- Makes 8 soft bread buns (approx.10cm diameter) - Ready in 3.5 hours (including proving time) -
Gather together…
240ml warm water.
30g white sugar (caster or granulated).
7g fast-action yeast.
375g strong white bread flour.
7g salt (fine 'table' salt).
30g butter (room temperature and cut up into small cubes).
Serve with...
Linda McCartney's Meat Free Mozzarella Burgers - a very similar texture to meaty burgers and totally delicious.
Get cooking…
1. Put the 240ml warm water in a medium jug and add the 30g sugar and the 7g fast-action yeast.
2. Cover with a damp (well wrung-out) tea towel and leave for 10 minutes to 'activate' the yeast - you will see the mixture turn frothy.
3. Meanwhile, in a separate (medium-large) bowl - preferably the bowl that attaches to your bread-dough-hook-holding- food-mixer machine (if like me you are lucky enough to have one) put the 375g strong white bread flour and the 7g of fine table salt, then stir (so there are no pockets of salt to upset the yeast when it is added shortly).
4. Add the 30g of chopped room-temperature butter to the dry ingredients bowl and stir for about 20 seconds, with a spoon, to coat the butter in flour, then set the bowl aside.
5. Once the yeast is bubbly, pour the watery yeast mixture into the dry-ingredients bowl and stir for about half a minute with a spoon, so there are no floury patches left.
6. Now knead the dough for 10 minutes (preferably with a dough hook machine - if not, good luck!).
7. Meanwhile decide where you will be putting the dough to rise, if it is a cold day warm the oven slightly - set it to 100 C and allow it to warm for 1 minute, then turn the heat OFF but leave the oven light ON as the lightbulb will keep the slightly warmed oven at the perfect temperature for dough.
8. Cover the bowl (containing the kneaded dough) with the damp tea towel and put it somewhere warm - such as the warm-but-off oven as described above, to rise for to 2 HOURS.
9. After the 2 hours of rising, remove dust the sticky dough with a small handful of flour (dust the worksurface with flour too) and divide it into 8 even pieces (use digital weighing scales to help you - each piece will be about 80g in weight).

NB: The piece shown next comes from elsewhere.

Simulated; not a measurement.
{"formula": "K3GaO3", "space_group": "C2/m", "property": "phonon spectrum", "method": {"name": "harmonic phonons by finite displacements in r²SCAN", "program": "The DFT code for the forces and phonopy 4.13 for the interpolation, with our own scripts for the force constants and sums", "known_error": "In our tests of r²SCAN on insulators without moments, the highest optical frequency at Γ, without any longitudinal shift, was typically 1.3% from the measured one (91 crystals) and the entropy at 298 K 1.2% (62), with nine in ten within about 6 and 4%, but one soft polar mode was 30% too low."}, "notes": ["The force constants are from frozen waves at 6 distinct wavevectors, on a superlattice that is at least 12 Å across.", "The LO–TO splitting is from Born charges and ε∞ found by perturbation theory with r²SCAN.", "The optical frequencies at Γ are without the shift of the longitudinal modes.", "The sums over the modes are given whether or not the crystal survives to each temperature, and leave out anharmonicity and thermal expansion.", "An instability between the calculated wavevectors could be missed, as could a weak one to a uniform strain.", "The Debye temperature is that of a Debye spectrum with the same mean frequency, and can lie far from the usual one, which rests on the sound waves.", "The dispersion's lines are in the reciprocal axes of the conventional cell, and run from Γ up to the wave that doubles the primitive cell. A point with * is interpolated, which is least sure for the lowest branches, and can make a real mode imaginary. At ζ = 0 the longitudinal modes have their shift for that direction.", "Wavevectors q are in the reciprocal axes of the conventional cell. After ≡ comes the shortest equivalent one.", "The remaining notes are on the crystal's structure and ground state.", "The gap in r²SCAN is typically 20 to 30% too narrow, by our tests."], "caution": "Some of these results are doubtful; see the notes after them.", "values": {"has_imaginary_modes": null, "highest_frequency_cm-1": 670, "optical_frequencies_at_gamma_cm-1": [65, 81, 86, 97, 98, 102, 106, 115, 122, 124, 126, 130, 143, 152, 153, 166, 174, 179, 187, 195, 212, 215, 219, 236, 247, 255, 268, 273, 286, 329, 350, 448, 483, 509, 586, 603, 610, 624, 649], "highest_longitudinal_frequency_at_gamma_cm-1": 670, "frequencies_at_zone_boundary_cm-1": {"q = (1, 0, 0) ≡ (0, 1, 0)": [3, 58, 64, 67, 90, 93, 95, 98, 108, 110, 112, 120, 124, 134, 137, 147, 152, 162, 165, 168, 169, 181, 198, 207, 220, 232, 232, 248, 253, 270, 278, 287, 354, 355, 448, 480, 518, 590, 600, 624, 655, 662], "q = (1, 0, 1/2) ≡ (0, 1, 1/2)": [47, 68, 85, 88, 89, 95, 105, 106, 111, 119, 120, 122, 127, 129, 136, 146, 147, 150, 154, 160, 161, 170, 177, 186, 217, 230, 244, 245, 266, 277, 277, 324, 330, 351, 442, 506, 517, 588, 612, 629, 633, 651], "q = (1/2, 1/2, 1/2)": [50, 60, 69, 75, 95, 96, 104, 109, 114, 115, 123, 126, 130, 132, 133, 135, 149, 153, 157, 162, 168, 169, 181, 199, 210, 230, 244, 245, 258, 274, 285, 299, 340, 357, 440, 506, 524, 596, 607, 624, 626, 653], "q = (0, 0, 1/2)": [56, 64, 65, 69, 74, 78, 101, 103, 103, 110, 116, 121, 125, 131, 142, 144, 155, 156, 156, 159, 163, 175, 184, 202, 218, 234, 244, 252, 260, 283, 285, 322, 327, 345, 446, 508, 548, 586, 604, 609, 640, 646], "q = (1/2, 1/2, 0)": [64, 67, 71, 73, 80, 100, 104, 105, 108, 116, 117, 117, 123, 134, 135, 139, 144, 153, 158, 166, 174, 174, 187, 198, 214, 225, 237, 250, 258, 275, 280, 328, 333, 343, 446, 481, 551, 588, 608, 628, 634, 654]}, "dispersion_cm-1": {"(ζ, 0, 0)": {"ζ = 0": [0, 0, 0, 65, 81, 87, 97, 98, 102, 106, 115, 122, 124, 130, 137, 143, 152, 153, 166, 174, 181, 187, 208, 212, 215, 219, 236, 247, 255, 268, 275, 329, 335, 350, 448, 484, 571, 586, 603, 610, 642, 649], "ζ = 1/2*": [52, 66, 71, 79, 86, 97, 103, 104, 107, 109, 114, 121, 129, 131, 135, 136, 147, 155, 162, 164, 172, 177, 180, 200, 215, 225, 245, 246, 253, 273, 284, 327, 338, 338, 446, 481, 557, 589, 602, 629, 634, 654], "ζ = 1": [3, 58, 64, 67, 90, 93, 95, 98, 108, 110, 112, 120, 124, 134, 137, 147, 152, 162, 165, 168, 169, 181, 198, 207, 220, 232, 232, 248, 253, 270, 278, 287, 354, 355, 448, 480, 518, 590, 600, 624, 655, 662]}, "(0, ζ, 0)": {"ζ = 0": [0, 0, 0, 65, 81, 86, 97, 102, 106, 115, 119, 124, 126, 130, 132, 143, 152, 160, 166, 174, 179, 187, 195, 215, 219, 236, 240, 247, 255, 268, 273, 286, 350, 360, 448, 483, 509, 586, 603, 624, 649, 670], "ζ = 1/2*": [24, 38, 61, 66, 72, 95, 98, 99, 104, 111, 114, 124, 127, 130, 134, 137, 156, 158, 169, 171, 174, 181, 202, 212, 219, 231, 236, 247, 261, 264, 275, 287, 352, 358, 448, 482, 513, 588, 602, 624, 651, 667], "ζ = 1": [3, 58, 64, 67, 90, 93, 95, 98, 108, 110, 112, 120, 124, 134, 137, 147, 152, 162, 165, 168, 169, 181, 198, 207, 220, 232, 232, 248, 253, 270, 278, 287, 354, 355, 448, 480, 518, 590, 600, 624, 655, 662]}, "(0, 0, ζ)": {"ζ = 0": [0, 0, 0, 65, 81, 87, 97, 98, 102, 110, 115, 122, 124, 127, 130, 143, 153, 165, 166, 174, 187, 190, 203, 212, 215, 219, 236, 247, 255, 268, 278, 326, 329, 350, 448, 507, 546, 586, 603, 610, 638, 649], "ζ = 1/4*": [31, 40, 56, 66, 80, 86, 90, 98, 104, 107, 118, 120, 128, 129, 137, 147, 149, 157, 167, 169, 173, 185, 189, 207, 217, 230, 241, 253, 253, 275, 282, 326, 326, 348, 447, 507, 547, 586, 604, 609, 639, 648], "ζ = 1/2": [56, 64, 65, 69, 74, 78, 101, 103, 103, 110, 116, 121, 125, 131, 142, 144, 155, 156, 156, 159, 163, 175, 184, 202, 218, 234, 244, 252, 260, 283, 285, 322, 327, 345, 446, 508, 548, 586, 604, 609, 640, 646]}}, "density_of_states": {"bin_width_cm-1": 40, "percent_of_modes": [1, 8, 16, 19, 11, 6, 10, 4, 5, 0, 0, 2, 3, 2, 2, 6, 3]}, "mean_frequency_cm-1": 245, "mean_frequency_by_element_cm-1": {"K": 135, "Ga": 241, "O": 357}, "debye_temperature_of_the_mean_frequency_K": 471, "widest_gap_cm-1": 79, "branch_groups": [{"branches": 34, "range_cm-1": [0, 360], "kinetic_energy_percent": {"K": 53, "O": 32, "Ga": 15}}, {"branches": 1, "range_cm-1": [439, 448], "kinetic_energy_percent": {"O": 96}}, {"branches": 2, "range_cm-1": [480, 571], "kinetic_energy_percent": {"O": 80, "Ga": 19}}, {"branches": 5, "range_cm-1": [586, 670], "kinetic_energy_percent": {"O": 88, "Ga": 12}}], "zero_point_energy_meV_per_atom": 45.7, "vibrational_free_energy_meV_per_atom": {"50 K": 45, "100 K": 42, "200 K": 26, "298 K": 1, "600 K": -117, "1000 K": -330}, "vibrational_entropy_J_per_K_mol_atoms": {"50 K": 2.9, "100 K": 9.5, "200 K": 20.6, "298 K": 28.7, "600 K": 44.8, "1000 K": 57.2}, "isochoric_heat_capacity_J_per_K_mol_atoms": {"50 K": 6.0, "100 K": 12.9, "200 K": 19.0, "298 K": 21.5, "600 K": 23.9, "1000 K": 24.6}, "isochoric_specific_heat_at_298_K_J_per_g_K": 0.641, "mean_on_site_force_constant_N_per_m": {"K": 48, "Ga": 359, "O": 154}, "rms_displacement_along_one_axis_at_298_K_Å": null, "rms_displacement_along_one_axis_at_0_K_Å": null, "rms_displacement_by_axis_at_298_K_Å": null}, "structure": {"cell": {"a": 7.108, "b": 11.042, "c": 6.453, "beta": 101.98}, "sites": [["K", "4g", 0, 0.1918, 0], ["K", "4h", 0, 0.2593, 0.5], ["K", "4i", 0.3735, 0, 0.1481], ["Ga", "4i", 0.1706, 0, 0.6471], ["O", "4i", 0.0978, 0, 0.3427], ["O", "8j", 0.2074, 0.3632, 0.2342]], "relaxed_in": "r²SCAN", "starting_structure": "a calculated one from the Materials Project"}, "ground_state": {"method": "r²SCAN", "program": "dft", "energy_above_hull_meV_per_atom": 0, "magnetic_order": "none"}, "notes_on_the_results": {"notes": ["The mode of 3 cm⁻¹ at the zone-boundary point q = (1, 0, 0) ≡ (0, 1, 0) is within the calculation's noise of zero, and so might be imaginary.", "The zone's boundary is listed only where a wave doubles the cell. The softest mode there has 63% of its kinetic energy on K and 33% on O.", "A mode at Γ or on the zone's boundary is too soft, beside the calculation's noise, to be sure of its frequency or that it's real, so the displacements are unsettled and may be far off, and the sums at 50 to 200 K are less sure than the rest."]}, "run_times": {"this_property": ["r²SCAN single point, 27 runs (14 atoms, 64 k-points): 15 to 24 s each on 4 vCPUs (AMD EPYC), summing to 9.8 min.", "r²SCAN single point, 79 runs (28 atoms, 32 k-points): 10 to 18 s each on 16 vCPUs (AMD EPYC), summing to 18 min.", "r²SCAN DFPT permittivity and Born charges with their ground state (14 atoms, 36 k-points, further k-points of its own for the field's response): 13 s on 16 vCPUs (AMD EPYC).", "phonopy, phonon spectrum and thermal properties from given force constants (14 atoms): 6 s on 4 vCPUs (AMD EPYC).", "phonopy, phonon density of states from given force constants (14 atoms): 3 s on 4 vCPUs (AMD EPYC).", "phonopy, phonon dispersion from given force constants (14 atoms): 3 s on 4 vCPUs (AMD EPYC).", "Together these used 5.5 vCPU-hours."]}}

10. Shape each lump into a loose-but-smooth ball by rolling each lump gently in your palms - keep one palm flat and 'cage' the fingers of your other hand over the dough ball and swirl it into a ball, so you don't squash the air out of it.
11. Line two deep-sided oven trays with greaseproof or a reusable liner (use deep-sided trays so that when you cover the trays the dough doesn't rise up enough to touch whatever is covering the trays). I use a large and deep tray like this for 6 of the dough balls (and I put the other two in an ancient square, deep-sided tin tray).
12. Divide the 8 dough balls between the two deep sided oven trays (well spaced out) and cover each with a damp tea towel - I always lay a wire cooling rack over each tray, below the tea towel, to stop the tea towel drooping onto the dough and sticking to it and making the buns misshapen.
13. Leave the dough balls in their covered trays, in a warm place, to rise slightly, for just 15 minutes.
14. With floured fingertips, press down each dough ball to flatten it, firmly but gently.
15. Check if the off-but-light-on oven is still warm enough, if not reheat it as before (for 1 minute without the dough in then turn it off but leave the oven light on) and then leave the buns in the warm place to rise for 45 minutes.
16. After this rising time, sprinkle a little flour over each dough ball and put the trays of dough into the NOT PREHEATED oven, turn it to 200 C (180 C fan) and 'bake' the rolls in the oven for 15 minutes. (It seems odd not to pre-heat but I love this method for bread items - the warming oven will heat up itself and the dough, allowing more rise and then it will cook the bread rolls perfectly).
17. After the 15 minutes in the oven, TURN the rolls UPSIDE DOWN and add on 5 - 10 more minutes oven time (as needed) - the rolls should be lightly golden brown all over and the bases should feel firm and sound hollow when tapped.
18. Cool the bread buns on their baking trays for 5 minutes, then put them on wire racks to cool properly.
19. Once the rolls are cool (this will take 20 minutes in a cool spot on wire racks) enjoy them with Linda McCartney's Meat Free Mozzarella Burgers, these sliced pickles and homemade lazy plastic-free coleslaw (1 carrot peeled, topped and tailed, then cut into delicate ribbons with a potato peeler, then chopped with a sharp knife into small carrot flakes and then well mixed with 3 tbsp mayonnaise).
20. Enjoy!
Adapted from Paul Hollywood's Floury Baps recipe.